Tuesday, April 26, 2011

Five years gone

Recently, my friend Jenn celebrated her fifth wedding anniversary, which is a nice thing and whatnot.  It was a bit mindblowing to me because it seemed like it was about 200 years ago - seriously, after you hit a certain age, time whips by and everything winds up having happened 200 years ago.  I mean, for God's sake, I just realized that it was 19 years ago this month that I had my 30 seconds of Z-list fame when I was an Audience of One on "Night After Night with Allan Havey" on Comedy Central.

NINETEEN.  What the hell.  And I'm going to be 40 in nine months.  What the super-hell.  ANYWAY.  I'm drifting, as I am wont to do, and I kind of sort of have a point to this particular post.

Kind of.  And we'll get there...together!

So five years ago, my life was rather different than it is now.  I was a bit crabby because I'd moved back in with my parents after my finances ate gigantic shit and I couldn't afford to pay rent AND pay credit card bills AND buy groceries PLUS there was the whole thing with the fucking rats in my Wrigleyville apartment but that's a tale for another day.  I was feeling kind of failure-y and having difficulty adjusting to going from living alone to living with two other people...that also happened to be my parents.  And old.  Ohhh, so old.  But I was rapidly discovering that not having to pay almost a thousand dollars a month in rent meant I could get my finances in order and do fun things, like go to Vegas and see one of my best friends get married. 

We had a friend in common, someone we both had been very close to for a while, but were starting to realize that perhaps she was not someone who was, ultimately, beneficial to our lives.  More so me than her, and it had to do with weight.  My weight, really.  This person, who we will call Friend X, self-tormented by her weight, decided that a liquid diet was the trick to losing all that ugly fat that was preventing her from...I couldn't really tell you what, but it was.  So, naturally, she dropped a shitton of weight because that's what happens when you don't eat solid foods, and like so many of us who have had weight loss of any sort of significance, became a Weight Loss Messiah.  What made it more...weird and creepy to me, however, was that she wasn't being a Weight Loss Messiah to my face - instead, she was going through friends, telling them about how her hopiest of hopes was that I was going to get "my health together" (read: lose weight).  And so much of her conversations became all about her weight loss and exercise regimen, things that even before my embracing of Fat Acceptance, bored the ever-living shit out of me.  Before the trip to Vegas, I had been pulling away from Friend X since conversations began and ended with her and her weight and her pounds lost and liquid foods consumed, but after Vegas I knew it was time to start cleaning house and end this relationship because it wasn't doing me any good. 
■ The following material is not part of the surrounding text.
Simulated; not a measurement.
{"formula": "FeP4", "space_group": "P2_1/c", "property": "relaxed structure and ground state", "method": {"name": "r²SCAN", "program": "dft", "in_general": "The crystal is relaxed with density functional theory in a plane-wave PAW code, using r²SCAN, a meta-GGA functional, with spin. DFT starts from a learned potential's guess (PET-MAD or PET-OMat) where that lies near the starting structure, and from the starting structure too where the guess goes far. A few collinear magnetic orders are tried wherever a moment survives, and the relaxation keeps the starting symmetry unless such an order lowers it. All this is at 0 K, for perfectly ordered crystals, without zero-point energy, spin–orbit coupling, a Hubbard U or long-range dispersion forces.", "caveats": ["r²SCAN puts the magnetic metals Cr, Fe and Co too low in energy beside many of their compounds, so one that has been made can seem unstable, most of all where that element is among its competing phases. In our tests, the formation energies of CoSb, Co₂P, Zr₂Co, HfCo₂, FeGe, FeSi and Cr₃Si lay about 0.1 to 0.2 eV per atom above measured ones, but those of Pt's alloys with Cr or Fe (CrPt₃, FePt, FePt₃ and Fe₃Pt) lay about as far below."]}, "notes": ["r²SCAN puts the magnetic metals Cr, Fe and Co too low in energy beside many of their compounds, so one that has been made can seem unstable, most of all where that element is among its competing phases. In our tests, the formation energies of CoSb, Co₂P, Zr₂Co, HfCo₂, FeGe, FeSi and Cr₃Si lay about 0.1 to 0.2 eV per atom above measured ones, but those of Pt's alloys with Cr or Fe (CrPt₃, FePt, FePt₃ and Fe₃Pt) lay about as far below."], "values": {"volume_Å3_per_atom": 14.38, "density_g_per_cm3": 4.15, "formation_energy_eV_per_atom": -0.348, "cohesive_energy_eV_per_atom": 3.99, "band_gap_eV": 1.23, "least_direct_gap_eV": 1.26, "magnetic_order": "none"}, "structure": {"cell": {"a": 4.615, "b": 13.641, "c": 6.997, "beta": 101.57}, "sites": [["Fe", "2a", 0, 0, 0], ["Fe", "4e", 0.1426, 0.1695, 0.3812], ["P", "4e", 0.0725, 0.7249, 0.8644], ["P", "4e", 0.1961, 0.5535, 0.2506], ["P", "4e", 0.2636, 0.6129, 0.6953], ["P", "4e", 0.3455, 0.1072, 0.1465], ["P", "4e", 0.3686, 0.056, 0.5706], ["P", "4e", 0.4927, 0.2195, 0.9686]], "relaxed_in": "r²SCAN", "starting_structure": "a calculated one from the Materials Project", "before_relaxation": {"space_group": "P2_1/c", "cell": {"a": 4.608, "b": 13.618, "c": 6.985, "beta": 101.53}, "sites": [["Fe", "2a", 0, 0, 0], ["Fe", "4e", 0.1422, 0.1695, 0.3813], ["P", "4e", 0.0733, 0.7249, 0.8643], ["P", "4e", 0.1967, 0.5535, 0.2505], ["P", "4e", 0.264, 0.613, 0.6954], ["P", "4e", 0.3458, 0.1073, 0.1465], ["P", "4e", 0.3687, 0.0559, 0.5707], ["P", "4e", 0.4926, 0.2193, 0.9687]]}}, "notes_on_the_results": {"notes": ["Relaxed FeP₄: space group P2_1/c, 30 atoms in the primitive cell, 14.38 Å³ per atom, 4.15 g/cm³", "Neighbours: Fe1 and Fe2 have 6 P at 2.16 to 2.33 Å [FeP₆ octahedron, angles 78 to 102°]. P1, P2 and P4 have 2 P at 2.17 to 2.24 Å and 2 Fe at 2.22 to 2.33 Å. P3, P5 and P6 have 3 P at 2.17 to 2.29 Å and 1 Fe at 2.16 to 2.25 Å. The shortest Fe–Fe distance is 3.49 Å.", "Formation energy: −0.348 eV per atom, from ferromagnetic bcc Fe (space group Im-3m) and black P (space group Cmce; measured enthalpies usually start from red P or else from white P, which lies higher).", "Magnetism: no moments survive from a start with parallel spins.", "Band gap (r²SCAN): 1.23 eV, indirect, from a point near k = (0.18, 0, −0.43) to a point near k = (0.22, 0, −0.28). At their nearest, the two edges' k-points lie 0.16 Å⁻¹ apart. The least direct gap is 1.26 eV, at a point near k = (0.22, 0, −0.32). Here k is in the reciprocal axes of the conventional cell."]}, "run_times": {"this_calculation": ["The learned potential PET-OMat, first guess at the structure, which DFT may not use (30 atoms): 12 s on 4 vCPUs (AMD EPYC).", "r²SCAN single point, 2 runs (30 atoms): 9 s (108 k-points) and 10 s (20 k-points, spin-polarised) on 16 vCPUs (AMD EPYC).", "r²SCAN relaxation (30 atoms, 20 k-points, 6 steps): 10 s on 16 vCPUs (AMD EPYC).", "r²SCAN single point with band energies, 3 runs (30 atoms, 20 k-points): from 9 s (bands at 12 k-points) to 13 s (bands at 65 k-points) on 16 vCPUs (AMD EPYC), summing to 31 s.", "Together these used 17 vCPU-minutes."]}}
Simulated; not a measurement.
{"formula": "NaNiMnTe3", "space_group": "P2_1/m", "property": "relaxed structure and formation energy", "method": {"name": "r²SCAN", "program": "dft", "known_error": "On magnetic metals in our tests, it missed measured formation enthalpies by 0.08 eV per atom and volumes by 2% on average. Its competing phases and elements may have used any of our builds. Put on one zero, their energies agreed within 0.13 meV per atom in nine of ten, but about one magnetic run in fifty ended in another state."}, "notes": ["A learned potential took the relaxation's first steps, and DFT finished it. No distortion of lower symmetry was looked for, except any that an order of spins or orbitals brings, so the crystal may be unstable against one.", "The values with spin–orbit coupling rest on a further run, with no atom moved and the spins started along c. All the others leave it out.", "The hull is built from a list of measured and predicted phases of these elements, in the same method. Most of those were relaxed by a learned potential and then loosely by DFT, which in a few left the potential's cell as it was.", "In our tests the cohesive energies of 22 transition metals missed by 0.4 eV per atom on average, and a compound carries its elements' errors in proportion.", "The states at the Fermi level are averaged over about 0.1 eV.", "A label such as Te1 counts that element's sites, in the structure's order.", "Our list of phases has no other structure of this formula, so none was compared.", "r²SCAN can give a metal moments that are too large, or that the real one lacks, and can choose the wrong order."], "caution": "Some of these results are doubtful; see the notes after them.", "structure": {"cell": {"a": 8.088, "b": 3.961, "c": 10.115, "beta": 105.73}, "sites": [["Na", "2e", 0.2679, 0.25, 0.2054], ["Ni", "2e", 0.4337, 0.25, 0.9195], ["Mn", "2e", 0.828, 0.25, 0.3469], ["Te", "2e", 0.4077, 0.25, 0.6622], ["Te", "2e", 0.7517, 0.25, 0.0554], ["Te", "2e", 0.9303, 0.25, 0.6393]], "relaxed_in": "r²SCAN", "before_relaxation": {"source": "a calculated one from the Alexandria database", "space_group": "P2_1/m", "cell": {"a": 8.365, "b": 3.859, "c": 9.949, "beta": 113.12}, "sites": [["Na", "2e", 0.2435, 0.25, 0.2187], ["Ni", "2e", 0.4132, 0.25, 0.8948], ["Mn", "2e", 0.7997, 0.25, 0.3287], ["Te", "2e", 0.4123, 0.25, 0.6425], ["Te", "2e", 0.7418, 0.25, 0.045], ["Te", "2e", 0.9512, 0.25, 0.6298]]}}, "values": {"formation_energy_eV_per_atom": -0.491, "energy_above_hull_meV_per_atom": 102, "cohesive_energy_eV_per_atom": 3.12, "band_gap_eV": 0.0, "states_at_fermi_level_per_eV_per_atom": 0.42, "unenhanced_sommerfeld_coefficient_mJ_per_K2_per_mol_of_atoms": 1.0, "density_g_per_cm3": 5.53, "volume_Å3_per_atom": 25.99, "magnetic_order": "ferrimagnetic", "kind_of_order_is_decided_in_this_method": false, "net_moment_μB_per_formula_unit": 2.56, "formation_energy_with_spin_orbit_eV_per_atom": -0.489, "band_gap_with_spin_orbit_eV": 0.0, "states_at_fermi_level_with_spin_orbit_per_eV_per_atom": 0.43, "dimensions_of_bonding": 3, "is_polar": false, "nearest_neighbours_Å": {"Ni–Te": 2.54, "Mn–Te": 2.73, "Na–Te": 3.21}, "neighbours": {"Na": "6 Te (2 at 3.21 and 4 at 3.27 Å) [NaTe₆ trigonal prism]", "Ni": "4 Te (2 at 2.54, 1 at 2.55 and 1 at 2.57 Å) and 2 Ni at 2.60 Å [NiTe₄ tetrahedron, angles 102 to 119°]", "Mn": "6 Te at 2.73 to 2.85 Å [MnTe₆ octahedron, angles 87 to 93°]", "Te1": "1 Ni at 2.55 Å, 2 Mn at 2.73 Å and 2 Na at 3.27 Å", "Te2": "3 Ni (2 at 2.54 and 1 at 2.57 Å), 1 Mn at 2.84 Å and 2 Na at 3.27 Å", "Te3": "3 Mn (2 at 2.76 and 1 at 2.85 Å) and 2 Na at 3.21 Å"}, "shortest_distances_of_other_pairs_Å": {"Na–Ni": 3.5, "Ni–Mn": 3.55, "Na–Na": 3.96, "Mn–Mn": 3.96}, "lowest_mixture_of_other_formulas": [{"formula": "Na2Mn2Te3", "space_group": "C2/c", "share_of_atoms": 0.583, "formation_energy_eV_per_atom": -0.858, "structure_is_by_analogy": true}, {"formula": "Ni3Te4", "space_group": "Fd-3m", "share_of_atoms": 0.292, "formation_energy_eV_per_atom": -0.221, "structure_is_by_analogy": true}, {"formula": "NiTe2", "space_group": "P-3m1", "share_of_atoms": 0.125, "formation_energy_eV_per_atom": -0.225, "structure_is_from": "the Materials Project"}], "energy_above_that_mixture_meV_per_atom": 102}, "notes_on_the_results": {"notes": ["Through its 6 Te, Na shares faces with 2 Na, edges with 3 Ni and 2 Mn, and corners with 2 Ni and 8 Mn. Through its 4 Te, Ni shares edges with 3 Na, 2 Ni and 2 Mn, and corners with 2 Na, 2 Ni (Ni–Te–Ni 103°) and 1 Mn. Through its 6 Te, Mn shares edges with 2 Na, 2 Ni and 4 Mn, and corners with 8 Na and 1 Ni.", "The formation energy is relative to bcc Na, ferromagnetic fcc Ni, antiferromagnetic δ-Mn (lower in r²SCAN than its usual form) and trigonal Te.", "The magnetic order is undecided, since the lowest states are too close to rank with confidence."]}, "run_times": {"relaxation_and_ground_state": ["The learned potential PET-OMat, first guess at the structure, which DFT may not use (12 atoms): 9 s on 4 vCPUs (AMD EPYC).", "r²SCAN single point (12 atoms, 36 k-points, spin-polarised): 1.9 min on 4 vCPUs (Intel Xeon).", "r²SCAN single point, 2 runs (12 atoms, 120 k-points, spin-polarised, light settings): 43 to 64 s each on 16 vCPUs (Intel Xeon).", "r²SCAN relaxation, 4 runs (spin-polarised): from 41 s (12 atoms, 120 k-points, 5 steps) to 13 min (24 atoms, 168 k-points, 20 steps) on 16 vCPUs (Intel Xeon), summing to 17 min.", "r²SCAN single point, 34 runs (spin-polarised): from 12 s (12 atoms, 120 k-points, light settings) to 85 s (24 atoms, 168 k-points) on 16 vCPUs (Intel Xeon), summing to 22 min.", "r²SCAN single point with band energies (12 atoms, 336 k-points, bands at 222 k-points, spin-polarised): 98 s on 16 vCPUs (Intel Xeon).", "r²SCAN single point with density of states (12 atoms, 70 k-points, 560-point k-mesh for the density of states, spin-polarised): 39 s on 16 vCPUs (Intel Xeon).", "r²SCAN+SOC single point with density of states (12 atoms, 70 k-points, 560-point k-mesh for the density of states): 2.2 min on 16 vCPUs (Intel Xeon).", "Together these used 12 vCPU-hours."]}}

For the first time in my life, I was actively disconnecting myself (in that I was informing the other party of what was going on) from someone else.  I was standing up for myself and outlining what I was no longer willing to tolerate and holy motherfucking SHIT, it was so gigantically liberating.  For so many years, I clung desperately to pretty much anyone who entered my hemisphere because I was wrapped up in that notion that a) fat girl = unloved and b) quantity of friends is more important than quality.  So you could treat me as shittily as you liked - as long as you showed me some modicum of affection at some point, I'd take your horseshit.  I couldn't give you a specific example why this straw broke my camelly back and I decided to walk, but it was just TIME to stop being everyone's goddamned sidekick and supporting player in my own life and put my fat ass first. 
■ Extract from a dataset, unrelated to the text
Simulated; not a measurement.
{"formula": "Sr2SnO4", "space_group": "Cmce", "property": "point defect", "of": {"defect": "Sr on Sn's site"}, "method": {"name": "r²SCAN supercell at one k-point, searched from several starting structures in PBEsol, corrected for its size, and set against HSE06's band edges", "program": "VASP 6.6.1, with our DFT code for the band edges and the permittivity, and pydefect 0.10.1 for the correction", "known_error": "This sort of defect wasn't checked systematically, but donors' levels deeper than 0.1 eV were 0.4 eV from measured ones on average, and anion vacancies' 0.6 eV; formation energies were 0.5 eV off for Schottky and Frenkel pairs, nearly all in halides, and a like calculation of neutral oxygen vacancies was 0.8 eV off."}, "notes": ["Charges from +2 to −2 were calculated, in a supercell of 84 atoms whose images lie 11.6 Å apart. There, at one mean-value k-point, away from Γ, VASP relaxed 17 defect structures with PBEsol, and then, with r²SCAN, the best at each charge that the defect held. A relaxation stops, often at its first step in the second functional, once it is predicted to gain under 4 meV more in the first or 8 meV in the second, and that gain is counted. One that runs out of steps may have up to 50 meV left. The size correction (after Kumagai and Oba) uses a static permittivity of 11 to 28 by axis.", "Only the nearest neighbours are listed, so longer bonds may be left out.", "The remaining notes are on the crystal's structure and ground state.", "The gap in r²SCAN is typically 20 to 30% too narrow, by our tests."], "caution": "Some of these results are doubtful; see the notes after them.", "values": {"stable_charges": null, "transition_levels": null, "formation_energy_with_fermi_level_at_valence_band_top_eV": null, "formation_energy_with_fermi_level_in_mid_gap_eV": null}, "structure": {"cell": {"a": 5.719, "b": 12.534, "c": 5.806}, "sites": [["Sr", "8f", 0, 0.1469, 0.4873], ["Sn", "4a", 0, 0, 0], ["O", "8e", 0.25, 0.4834, 0.25], ["O", "8f", 0, 0.1628, 0.0466]], "relaxed_in": "r²SCAN", "starting_structure": "a calculated one from the Materials Project"}, "ground_state": {"method": "r²SCAN", "program": "our DFT code", "energy_above_hull_meV_per_atom": 0, "magnetic_order": "none"}, "notes_on_the_results": {"notes": ["The band edges are HSE06's, by our DFT code, 4.6 eV apart. Aligned by the mean electrostatic potential, HSE06's valence-band top lies 0.77 eV below r²SCAN's, and its conduction-band bottom 0.15 eV above r²SCAN's, whose gap is 3.68 eV with the supercell's settings. These values leave out spin–orbit coupling, which hardly changes the ground state's gap. Unless it is said below, a deep level stays put while those edges move, so its depth changes by that edge's shift.", "The defect's levels aren't settled, since at a charge of +2 a run didn't finish or didn't settle.", "The study goes on without counting those runs of the defect, so none of the numbers below is settled. As the Fermi level rises through the gap, the defect's charge goes from 0 to −1, then −2. (0/−1) isn't settled: at a charge of 0, a further hole may well be held like the one before it, but this method can't show by how much. (−1/−2) lies 1.97 eV above the valence-band top and 2.63 eV below the conduction-band bottom: its hole traps itself on a single O (one with 4 Sr neighbours). That comes from the closed shell's own orbital, counted from the band edge, which avoids the self-interaction that spreads such a carrier. This level moves with that edge, so HSE06's shift is no part of its depth. It isn't known whether the defect can turn positive.", "At a charge of −2, it has 6 O at 2.28 to 2.41 Å, where Sn had 6 O at 2.05 Å. At a charge of −1 the defect has the trapped hole. 68% of its orbital is on one O, with 16% on another O, 4.7 Å away. The first O's 4 bonds to Sr, of 2.27 to 2.47 Å, change by between −0.06 and +0.29 Å.", "Formation energy, not settled: 2.57 eV with the Fermi level in mid-gap (5.09 eV or less at the valence-band top and −2.04 eV at the conduction-band bottom), under the conditions of growth that favour the defect most, with chemical potentials, counted from the elements at 0 K, of −4.85 eV for Sr and −4.39 eV for Sn, in equilibrium with O₂ gas at 1000 K and 1 bar and solid SrO from the Materials Project. Under the conditions that favour it least, it costs 2.45 eV more. Where the energy is below zero, the defect would form until it had moved the Fermi level.", "At a charge of −1 the defect can capture an electron from the conduction-band bottom, which frees 2.63 eV. Its luminescence isn't settled, since its levels aren't, so these numbers are only for information. The atoms then move, by 3.9 amu^½ Å in mass-weighted distance, and give 0.81 eV to phonons, so the emission peaks at 1.82 eV. Of that relaxation, 0.36 eV is the correction for the cell's size, mostly for the ions' polarisation beyond it. The motion and its forces are only those within the cell. By the forces that set off that motion, the phonons' mean energy is 46 meV, and so the Huang–Rhys factor is 18. That makes the band 0.45 eV wide at half its height in the cold, and 0.54 eV at 300 K. The two states' parabolas cross 1.0 eV up, which is the classical barrier to capture without light. Any error in HSE06's gap passes into these energies.", "At a charge of +2 at least one starting structure didn't settle, or rearranged the whole cell, and is left out.", "These further numbers aren't settled. States at a charge of +2 and 0 aren't counted, since this method can't put a further, loosely held hole on the same footing as the trapped first one. If they are counted, then by r²SCAN's own states, at +2, +1, 0, −1 and −2, without the trapped one, the metastable (0/−1) lies 0.37 eV above the valence-band top, and (+2/−1) lies 1.02 eV above the valence-band top. A carrier in a wide orbital is counted from its band edge there, and moves with it from r²SCAN to HSE06. The energy of so spread a hole depends on the cell. At its one k-point, the perfect crystal's highest filled level lies 0.05 eV below the valence-band top.", "Another form of this crystal is 1 meV per atom lower, so this one may be unstable to a distortion that this supercell can't hold."]}, "run_times": {"this_property": ["Our DFT code, r²SCAN single point (14 atoms, 48 k-points): 7 s on 4 vCPUs (AMD EPYC).", "Our DFT code, HSE06 single point with band energies (14 atoms, 36 k-points, bands at 1 k-point): 25 s on 16 vCPUs (AMD EPYC).", "Our DFT code, r²SCAN single point with band energies (14 atoms, 90 k-points, bands at 4 k-points): 12 s on 4 vCPUs (AMD EPYC).", "Our DFT code, r²SCAN DFPT Γ-point phonons, permittivity and Born charges with their ground state (14 atoms, 48 k-points, further k-points of its own for the field's response): 28 s on 16 vCPUs (AMD EPYC).", "pydefect, finite-size charge corrections, 25 runs: 2 to 5 s each on 4 vCPUs (AMD EPYC), summing to 65 s.", "Its runs, timed or not, include those on the perfect crystal, and any on an element, but not those behind its hull of competing phases."]}}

Putting my fat ass first meant that I was also starting to feel the nascent vibes of loving and digging my fat ass as it was and not what I imagined it was supposed to be, which was also a synapse-snapper.  Being free of a relationship that was nothing but negativity about bodies that resembled mine was astonishing.  Time passed and I found things like Joy Nash's "Fat Rant" and Kate Harding's "The Fantasy of Being Thin" cementing what I suspected was right for me.  I had done plenty of things fat and without obvious shame (performing on stage, traveling, going out in public), but the weight that my weight placed on my shoulders was always there and, well, weighing me down (to overwork the hell out of a metaphor).  Bit by bit, blog by blog, article by article I was freeing myself, becoming happier, re-discovering the defiance that had fueled me in my younger days. 

That disconnection is one of the few things I can point at as a signpost or signifier or what the hell ever in my getting to where I am today.  I don't think the me that cringed her way through writing a letter that, in summation, said "yeah, I'm done because I'm no longer interested in all of *hand flutters about* this" could have imagined where I was going to end up.  Of course, to get all Oprah Deepak Chicken Soup of the suck-it on your ass, the journey isn't over yet and there's much more to come yoga-pose or whatever.  But when I try to conjure up where I might still be had I not summoned up the spine to be a villain (because oh, I was quite a villain in certain circles when all was said and done)...oh man, I'd do it again and again and again.  Freedom is so worth it.